Summer reading

My vacation starts in less then two weeks, so it’s time to think about what to read. At the top of my list is Hugh Hewitt’s If It’s Not Close They Can’t Cheat. And I was delighted to see it on display at the Borders in the heart of Washington, D.C. That store’s standard for displaying liberal books is pretty low (presumably reflecting the standards of D.C.’s white collar readers) — the book only needs to be written by a known Bush-hater or have words like Bush, liar, hubris and losing in the title. The standard for conservative titles is much higher, but Hugh’s book easily met it and thus appeared alongside Richard Clarke’s Against All Enemies, Garrison Keillor’s Homegrown Democrat, Robert Byrd’s Losing America, Maureen Dowd’s Bushworld, House of Bush, House of Saud, Imperial Hubris, and the like.

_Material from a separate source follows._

7.82, 28.32], [-6.9, 7.82, 27.48], [-4.3, 11.18, 37.9], [-5.2, 13.17, 37.0], [-3.06, 12.91, 36.36], [-5.2, 13.16, 34.81], [-3.06, 12.9, 34.06], [-4.3, 11.15, 33.33], [-3.04, 12.87, 31.83], [-4.28, 11.13, 31.09], [-5.19, 13.11, 30.43], [-4.27, 11.13, 28.82], [-5.28, 13.05, 28.29], [-3.33, 12.89, 27.2], [-4.64, 7.46, 37.9], [-5.54, 9.44, 37.0], [-3.4, 9.18, 36.36], [-5.54, 9.44, 34.81], [-3.4, 9.18, 34.06], [-4.64, 7.42, 33.33], [-3.4, 9.15, 31.82], [-4.63, 7.37, 31.07], [-5.52, 9.36, 30.47], [-4.61, 7.35, 28.74], [-5.56, 9.37, 28.35], [-3.44, 9.11, 27.39], [-4.97, 3.73, 37.9], [-5.88, 5.72, 37.0], [-3.74, 5.46, 36.36], [-5.87, 5.71, 34.81], [-3.74, 5.45, 34.06], [-4.97, 3.7, 33.33], [-3.73, 5.42, 31.82], [-0.93, 12.61, 31.04], [-5.86, 5.64, 30.32], [-0.91, 12.62, 28.75], [-5.9, 5.67, 28.05], [-3.83, 5.13, 27.21]], "largest_force_eV_per_A": 0.062}, "notes_on_the_results": {"warnings": ["The Fermi level has reached r²SCAN's own conduction band, whose carriers hold it back, so the barriers are less sure. The edges are read just behind the relaxed atoms.", "The joined cell has rearranged, moving an atom of H in DyH₂ by 1.7 Å, and another search could end elsewhere."]}, "run_times": ["structure search with the learned potential PET-MAD and D3 (256 atoms): 612 s on 16 vCPUs (AMD EPYC).", "r²SCAN+rVV10 potentials and edges of a bulk crystal in our DFT code (4 atoms): 6 s on 16 vCPUs (Intel Xeon).", "HSE06 band edges of a bulk crystal in our DFT code (4 atoms): 7 s on 16 vCPUs (AMD EPYC).", "r²SCAN+rVV10 relaxation of a slab in our DFT code, 3 runs (112 to 256 atoms): 49 to 877 s each on 16 vCPUs (AMD EPYC).", "r²SCAN+rVV10 single point of a slab in our DFT code, 3 runs (112 to 256 atoms): 27 to 442 s each on 16 vCPUs (AMD EPYC)."]}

Also on display, though, was Michelle Malkin’s In Defense of Internment, which has just been released. I believe that this is, in part, a tribute to the respect Michelle has earned here through her columns in the Washington Times. Hers is another book I intend to read. I have long thought that there is another side to the issue of the World War II internments, but this suspicion was based, essentially, on iconoclastic thinking provoked by the fact that, in my daughters’ early public school education, the internment of Japanese-Americans was the single most emphasized event in American history. I’m looking forward to seeing whether, or to what extent, the World War II internments can be defended.

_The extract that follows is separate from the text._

-0.727 -1.832 -3.132", "H 0.979 2.259 4.076", "H 2.432 2.424 3.058", "H 1.800 0.808 3.446", "H 0.319 2.920 1.750", "H -0.299 1.317 2.134", "H 1.665 0.276 0.913", "H 2.255 1.890 0.505", "H 1.247 0.637 -2.765", "H -1.300 2.856 -1.238", "H -2.593 -1.786 0.589", "H -2.907 0.564 1.059", "H -3.064 -0.266 -1.229", "H -0.257 -1.059 -2.733", "H -0.956 -4.374 -1.231", "H 0.416 -2.970 -0.156", "H 1.592 -2.145 0.474", "H -0.149 -1.065 0.176", "H -1.659 -1.572 -3.173", "H -0.424 -3.191 -2.094"], "saddle 3": ["C 0.625 2.929 2.469", "C 0.803 1.415 2.344", "C 1.495 0.973 1.040", "Si 0.556 1.296 -0.531", "O 0.913 0.300 -1.817", "O -1.000 1.854 -0.470", "O -0.639 -0.580 0.104", "Si -2.289 -0.669 0.257", "F 1.291 2.681 -1.098", "O -0.038 -3.853 -2.051", "O 0.735 -2.802 0.325", "O -0.701 -1.461 -3.190", "H 0.166 3.198 3.434", "H -0.022 3.331 1.673", "H 1.596 3.448 2.402", "H -0.178 0.918 2.427", "H 1.399 1.052 3.200", "H 1.721 -0.104 1.082", "H 2.467 1.490 0.948", "H 1.471 0.708 -2.498", "H -1.128 2.773 -0.751", "H -2.624 -2.068 0.629", "H -2.765 0.241 1.322", "H -2.962 -0.343 -1.022", "H -0.187 -0.806 -2.660", "H -0.830 -4.403 -1.947", "H 0.510 -3.255 -0.531", "H 1.688 -2.631 0.284", "H -0.094 -1.419 0.209", "H -1.627 -1.194 -3.095", "H -0.352 -3.022 -2.490"], "the products' complex": ["C -0.323 3.980 0.858", "C -0.701 2.520 1.107", "C 0.518 1.634 1.425", "Si 0.143 -0.148 1.685", "O -0.756 -0.726 0.440", "O 1.493 -1.018 1.940", "O -0.519 -0.048 -2.151", "Si 0.408 1.218 -2.686", "F -0.790 -0.302 3.015", "O -0.428 -2.743 -2.780", "O 1.372 -3.638 1.424", "O -0.845 -3.314 -0.170", "H -1.211 4.593 0.633", "H 0.372 4.065 0.006", "H 0.176 4.416 1.740", "H -1.427 2.462 1.937", "H -1.225 2.123 0.221", "H 1.258 1.701 0.608", "H 1.036 2.009 2.327", "H -0.856 -1.710 0.294", "H 1.480 -2.007 1.799", "H -0.242 2.519 -2.390", "H 0.537 1.043 -4.150", "H 1.749 1.200 -2.050", "H -0.403 -1.763 -2.670", "H 1.152 -4.174 2.201", "H 0.459 -2.985 -3.088", "H -0.621 -0.203 -1.175", "H 0.566 -3.663 0.854", "H -1.666 -3.817 -0.055", "H -0.705 -3.223 -1.151"]}, "run_times": ["search by a learned potential (OrbMol-v2) plus a model of solvation (31 atoms): 956 s on 32 vCPUs (AMD EPYC).", "convergence of saddles, with the descents to their ends, by B3LYP-D4 in C-PCM water, in PySCF, 6 runs (31 atoms): 302 to 1,114 s each on 8 vCPUs (AMD EPYC, Intel Xeon).", "relaxation of the lowest candidates by B3LYP-D4 in C-PCM water, in PySCF, 5 runs (20 to 31 atoms): 181 to 529 s each on 8 vCPUs (AMD EPYC).", "vibrations by B3LYP-D4 in C-PCM water, in PySCF, 7 runs (31 atoms): 532 to 822 s each on 32 vCPUs (AMD EPYC, Intel Xeon).", "def2-TZVPD single points in PySCF, in four functionals in SMD water, and in ωB97M-V also in C-PCM and a vacuum, 11 runs (31 atoms): 598 to 778 s each on 8 vCPUs (AMD EPYC, Intel Xeon).", "search by a learned potential (OrbMol-v2) plus a model of solvation, 3 runs (11 to 20 atoms): 47 to 246 s each on 16 vCPUs (AMD EPYC).", "vibrations by B3LYP-D4 in C-PCM water, in PySCF, 2 runs (16 to 20 atoms): 119 to 298 s each on 16 vCPUs (AMD EPYC, Intel Xeon).", "relaxation of the lowest candidates by B3LYP-D4 in C-PCM water, in PySCF, 4 runs (2 to 16 atoms): 12 to 178 s each on 4 vCPUs (AMD EPYC).", "vibrations by B3LYP-D4 in C-PCM water, in PySCF, 3 runs (2 to 11 atoms): 7 to 113 s each on 4 vCPUs (AMD EPYC).", "search by a learned potential (OrbMol-v2) plus a model of solvation, 2 runs (2 to 6 atoms): 11 to 18 s each on 4 vCPUs (AMD EPYC).", "def2-TZVPD single points in PySCF, in four functionals in SMD water, and in ωB97M-V also in C-PCM and a vacuum, 5 runs (2 to 20 atoms): 11 to 301 s each on 4 vCPUs (AMD EPYC, Intel Xeon)."]}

UPDATE: Reader Gary Giumarra has this to say about the World War II internments:
“It amazes me that self-professed conservatives still insist on carrying water for the greatest American icon of the left, FDR, on the issue of WWII internments. The internments were morally wrong, practically unnecessary, and unconstitutional. As far as its unconstitutionality, I know that Justice Scalia ranks the Kurumatsu (sp?) decision as one of the worst in American jurisprudence (I take Scalia over Malkin). As for its necessity, J. Edgar Hoover reported to FDR that the FBI had found no evidence for even a single act of espionage or sabotage amongst Japanese-Americans and Japanese nationals. It was immoral because it deprived tens of thousands of people (including tens of thousands of American citizens) of their unalienable right to liberty (as well as effectively depriving them of most of their property) without anything close to due process. FDR’s attorney general was against it, as was the rest o f his cabinet (the closest one of them came to concurring was Sec. Of War Stimson who believed that Japanese nationals, but not American citizens, should be interned).

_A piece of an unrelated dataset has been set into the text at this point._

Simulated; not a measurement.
{"property": "adsorption energy", "adsorbate": "HfBr4", "adsorbate_name": "hafnium tetrabromide", "adsorbate_formula": "Br4Hf", "surface": "TiN(111), with a full layer of O in the places of the next N, and H on one O in three", "series": ["Adsorption of compounds of Hf on TiN(111), with a full layer of O in the places of the next N, and H on one O in three, changing the ligands", "Adsorption of HfBr4 on the metals, nitrides and oxides that meet in selective deposition, changing the surface", "Adsorption of HfBr4 on TiN(111), changing how the surface is ended"], "definition": "The energy of the slab with one adsorbate, less those of the relaxed clean slab and the free adsorbate, so that a negative one means binding. It has no zero-point, thermal or spin–orbit term.", "method": "Plane-wave PAW DFT, with a dipole correction and Gaussian smearing of 0.2 eV, extrapolated to none. r²SCAN+rVV10 relaxed the slabs at a cutoff of 570 eV with a shifted 2×2 mesh, and their energies are single points with a shifted 3×3 mesh. rev-vdW-DF2 and vdW-DF2 each relaxed the lowest structure and its references again, with no search of its own (so a looser form may be lower in it) and with the slab scaled to its own lattice, at 510 eV (570 for vdW-DF2). The free adsorbate is in a box, at Γ with 0.01 eV of smearing. The DFT code's cutoffs are the middle of a smooth edge, and its single points have its search for lower electronic states. The slab's runs have no spin.", "slab": "The slab was cut from the bulk crystal, with 7 atomic layers, of which 4 are Ti. The lowest 3 are held at the bulk's places. A held layer of O covers its back. Its cell has 48 Ti, 36 N, 24 O and 4 H, and one adsorbate on one side, which is 1.08 per nm².", "search": "The learned potential PET-MAD with D3 and another learned potential proposed poses from 208 starts and 48 further moves. DFT took a few steps in 10 trials, and went on to relax 2. The search was for the whole molecule, and didn't look for its reactions, whose products may lie much lower. Starts were put in contact, so a barrier may lie between the gas and a structure here.", "known_errors": "This sort of face wasn't checked against measurements. On others r²SCAN+rVV10 mostly bound small adsorbates too strongly, with mean errors of 23% for atoms, radicals and CO on bare metals, 31% for other molecules there and 41% on bare conducting compounds. Against the RPA on its own structures, on Cu, Ru, Mo and TiN, r²SCAN+rVV10 bound molecules more strongly by 0.42 eV on average (44%, in 38 cases), and atoms and radicals by 0.45 eV (12%, in 17). rev-vdW-DF2 did so by 21% and 13%. In 70 random cases, two searches that were at least as thorough as this one differed by over 0.05 eV in five (by up to 1.2 eV, or about 50%), and in a sixth only one of them found a minimum with the molecule whole. So a lower structure is missed in a few per cent or more. In 25 cases, 1.3 to 2 times the area moved the energy by 0.02 eV on average (1%), and 0.19 at most. On ten metallic faces two more held layers moved CO's and O's energies by 0.06 eV on average (2%), and by 0.13 at most.", "notes": ["The full, ordered layer is an idealised ending."], "adsorption_energy_eV": {"r²SCAN+rVV10": -1.38, "rev-vdW-DF2": -1.16, "vdW-DF2": -0.87}, "agreement": "The 3 functionals agree on the sign. They span 0.51 eV, or 37% of r²SCAN+rVV10's value.", "log10_of_the_desorption_rate_per_s": {"about": "Only an estimate, which takes the binding energy for the barrier. Its prefactor of 1e16 per second is assumed, and could be off by two or three powers of ten. Each 0.1 eV of error in the energy is about another, and r²SCAN+rVV10 mostly binds too strongly, so the true rate is probably higher, and may lie outside the range. A reaction may come first.", "150 °C": {"r²SCAN+rVV10": 0, "range_over_the_functionals": [0, 6]}, "300 °C": {"r²SCAN+rVV10": 4, "range_over_the_functionals": [4, 8]}}, "in_r²SCAN+rVV10": {"geometry": {"about": "A bond here is a distance within 0.4 Å of the sum of two covalent radii, or 0.3 Å with H.", "binding": "Its Hf is bonded to 1 O of the surface. It accepts 3 hydrogen bonds.", "bonds_to_the_surface": {"adsorbate Hf (which had bonds to 4 Br) to surface O (which had bonds to 3 Ti)": {"ang": [2.02], "bond_index_ICOBI": [0.8]}}, "hydrogen_bonds_ang": [{"surface O–H···Br": 2.14}, {"surface O–H···Br": 2.21}, {"surface O–H···Br": 2.21}], "height_of_its_lowest_Hf_over_the_outermost_O_ang": 2.24, "its_most_changed_bonds_free_and_adsorbed_ang": {"Br–Hf": [[2.446, 2.586], [2.446, 2.585], [2.446, 2.581], [2.446, 2.516]]}, "largest_move_in_the_slab_but_for_H_ang": {"O": 0.26}, "shortest_distance_to_its_periodic_images_ang": 5.3}, "parts_of_the_energy_eV": {"straining_the_slab": 0.76, "straining_the_adsorbate": 2.61, "between_its_periodic_images_without_the_slab": 0.01, "joining_the_two_in_those_shapes": -4.76}, "rVV10's_term_within_the_whole_eV": -0.67, "bader_charges_e": {"net_on_the_adsorbate's_atoms": 0.0, "at_its_closest_bonds_before_and_after": {"adsorbate Hf (which had bonds to 4 Br)": [2.22, 2.37], "surface O (which had bonds to 3 Ti)": [-1.23, -1.36]}}, "dipole_of_the_free_adsorbate_debye": 0.0, "work_function_clean_and_covered_eV": [3.53, 5.57], "vibrations": {"about": "Harmonic and unscaled. The slab is fixed but for atoms bonded to the adsorbate (unless 6.5 or more times as heavy as their partner), so some modes are partly the slab's. The zero-point change is with all of it fixed. The adsorbed list has only modes with over 12% of their kinetic energy on the adsorbate, so it may lack the Hf–O stretching against the surface, in which mostly the slab's lighter atom moves. Modes against the surface are rough, and those under 100 cm⁻¹ aren't listed.", "free_per_cm": [277, 275, 275, 234], "adsorbed_per_cm": [232, 213, 211, 167, 128, 118, 102, 100], "change_of_zero_point_energy_on_adsorption_eV": 0.02}, "other_relaxed_structures": [{"binding": "No atom of it is within bonding distance of the surface. It accepts 3 hydrogen bonds.", "energy_from_the_same_zero_eV": -0.7}], "structure": {"about": "In Å, from the slab's nearest atom, with z along the outward normal.", "cell_ang": [[10.347, 0.0, 0.0], [-5.174, 8.961, 0.0], [0.0, 0.0, 31.0]], "adsorbate": ["Hf 0.00 0.06 2.02", "Br -2.52 0.05 2.59", "Br 0.00 2.46 2.77", "Br 2.52 0.05 2.58", "Br 0.00 -2.38 2.86"], "nearest_atoms_of_the_slab": ["O 0.00 0.00 0.00", "H 0.00 -2.98 0.81", "H 2.64 1.35 0.80", "H -2.65 1.34 0.80", "O 0.00 -3.02 -0.19", "O 2.60 1.49 -0.18", "O 0.00 2.98 -0.30", "O -2.60 1.49 -0.18", "O 2.59 -1.51 -0.29", "O -2.58 -1.52 -0.29", "Ti 0.83 1.50 -1.30", "Ti -1.71 -0.06 -1.30", "Ti 0.90 -1.48 -1.30"]}}, "as_the_other_functionals_relaxed_it": {"rev-vdW-DF2": {"lattice_longer_by_percent": 0.1, "bond_from_its_Hf_to_O_ang": 2.03}, "vdW-DF2": {"lattice_longer_by_percent": 2.5, "bond_from_its_Hf_to_O_ang": 2.08}}, "orbital_levels_from_the_vacuum_eV": {"about": "An empty level within 1.2 eV of the vacuum is left out.", "r²SCAN+rVV10": {"free_adsorbate": {"highest_filled": -7.93, "lowest_empty": -2.91}}}, "runs_below": "They are those on the slab with its adsorbate, and any that ran out of memory. The references' had like inputs, and are left out with their warnings. The first steps were stopped after six on purpose, which the DFT code can call a failure.", "run_times": ["relaxations with a learned potential, and not DFT (117 atoms): 23 s on one shared H100.", "search for poses with the learned potential PET-MAD-S 1.6.0 and D3 (117 atoms): 754 s on 16 vCPUs (Intel Xeon).", "r²SCAN+rVV10 first steps from several poses in the DFT code, 3 runs (117 atoms): 492 to 688 s each on 8 vCPUs (AMD EPYC).", "r²SCAN+rVV10 forces at displaced structures, for vibrations, in the DFT code (117 atoms): 2,248 s on 8 vCPUs (AMD EPYC).", "run in the DFT code that needed more memory, 2 runs: 444 to 568 s each on 8 vCPUs (AMD EPYC).", "r²SCAN+rVV10 single point (117 atoms): 414 s on 16 vCPUs (AMD EPYC).", "r²SCAN+rVV10 single point (117 atoms): 381 s on 8 vCPUs (AMD EPYC).", "rev-vdW-DF2 relaxation (117 atoms): 186 s on 8 vCPUs (AMD EPYC).", "rev-vdW-DF2 single point (117 atoms): 135 s on 8 vCPUs (AMD EPYC).", "vdW-DF2 relaxation (117 atoms): 236 s on 8 vCPUs (AMD EPYC).", "vdW-DF2 single point (117 atoms): 89 s on 16 vCPUs (AMD EPYC)."]}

“Nor is there a direct correlation between mass internments and the use of profiling in law enforcement/homeland security. The one deals only with a temporary administrative inconvenience versus the violation of fundamental rights. I’m for the use of profiling, but I don’t see how Malkin’s quixotic effort to justify the historical side issue of WWII internments will do much if anything to further that cause.
“If you want to read a truly thoughtful account of this event try By Order of the President: FDR and the Internment of Japanese Americans by Greg Robinson. This book is not without flaws. In it Robinson struggles to reconcile the consensus view of the great humanitarianism of FDR with his cold, calculating, almost reptilian decision to send tens of thousands (including tens of thousands of American citizens) to concentration camps. For conservative there should be no problem here. Far from offering apologia for black mark in American history, we should be citing this as an example par excellence of how far the left will go to achieve their political ends.”
The point Mr. Giumarra makes in the first two sentences of his second paragraph is clearly valid. As to whether there’s a case to be made for the World War II internments, I think the best course for me is to read Malkin’s book and, to the extent it seems persuasive, then read Robinson’s and perhaps Chief Justice Rehnquist’s treatment of the subject in All The Laws But One (hat tip to Joshua Sharf for that source).